Assembly members return to work Monday at the State House for the first committee sessions since last June. Democrats and Republicans agreed on the issues that needed to be tackled and they stressed the need for bi-partisanship — but they didn’t agree how to solve the problems and they were already sounding very partisan.

Lawmakers in the NJ Assembly chambers during Gov. Chris Christie's 2016 budget address. (Governor's Office/Tim Larsen)

Assembly Speaker Vinnie Prieto (D-Secaucus) said replenishing the soon-to-be-bankrupt Transportation Trust Fund should be the first domino to fall and it would require a gas tax increase. Assembly Republican Leader Jon Bramnick (R-Westfield) said he was open to that if Democrats would be willing to consider lowering other taxes.
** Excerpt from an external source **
Ru (space group P6₃/mmc, hexagonal), carbon interstitial at a coherent twin boundary (CTB) lying on (101̄2) by r2SCAN meta-GGA => Bader charge on C at the most stable fault site -0.86 e, nearest-neighbour distance of C at the lowest-energy site in the fault 1.989 Å, Q_Bader(C), far from the fault -0.90 e, distance between C and its closest neighboring atom, far from the fault 1.998 Å, V_rel (far from the fault) 7.8 Å^3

According to HSE, Y<sub>2</sub>CS in P6<sub>3</sub>/mmc has an elastic Debye temperature θ<sub>D</sub> of 496.8 K.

Dealing with the underfunded public employees’ pension system, funding education and reining in property taxes were other agreed upon issues to be dealt with, but that's where the bi-partisanship is causing things to come to a screeching halt.
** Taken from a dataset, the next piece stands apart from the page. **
When a neutral C interstitial in Al (Fm-3m) (27-atom cell, from the pure elements) is calculated with DFT (r2SCAN) (remark: doubtful), the defect formation energy is 1.3 eV.
We ran MACE-MPA-0 (machine-learned potential) on a neutral vacancy on the N sublattice in rhombohedral CdKN3O6 (R3, No. 146) (relative to the pure elements, supercell of 33 atoms) and found that its defect formation energy is 1.3 eV.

“Lowering property taxes, everybody wants to do that. We want to do that. We’re trying to be realistic," Prieto said. “It takes revenues to do that.”

Republicans said New Jerseyans should be worried when Democrats talk about the need to raise revenue.

“When the Democrats talk about raising revenue that only means one thing; raising your taxes and the only people that are paying those taxes are the residents of New Jersey,” said Assemblyman Anthony Bucco (R-Randolph). “We have to start to live within our means. If we want to make New Jersey more affordable, then these policies have to be solved without the old Democratic way of raising taxes across the board.”

Democrats challenged Republicans to produce detailed plans for how they would like to solve the state’s problems. The GOP then challenged the Democrats to go public with their plans. The plan for bi-partisanship seemed shaky at best.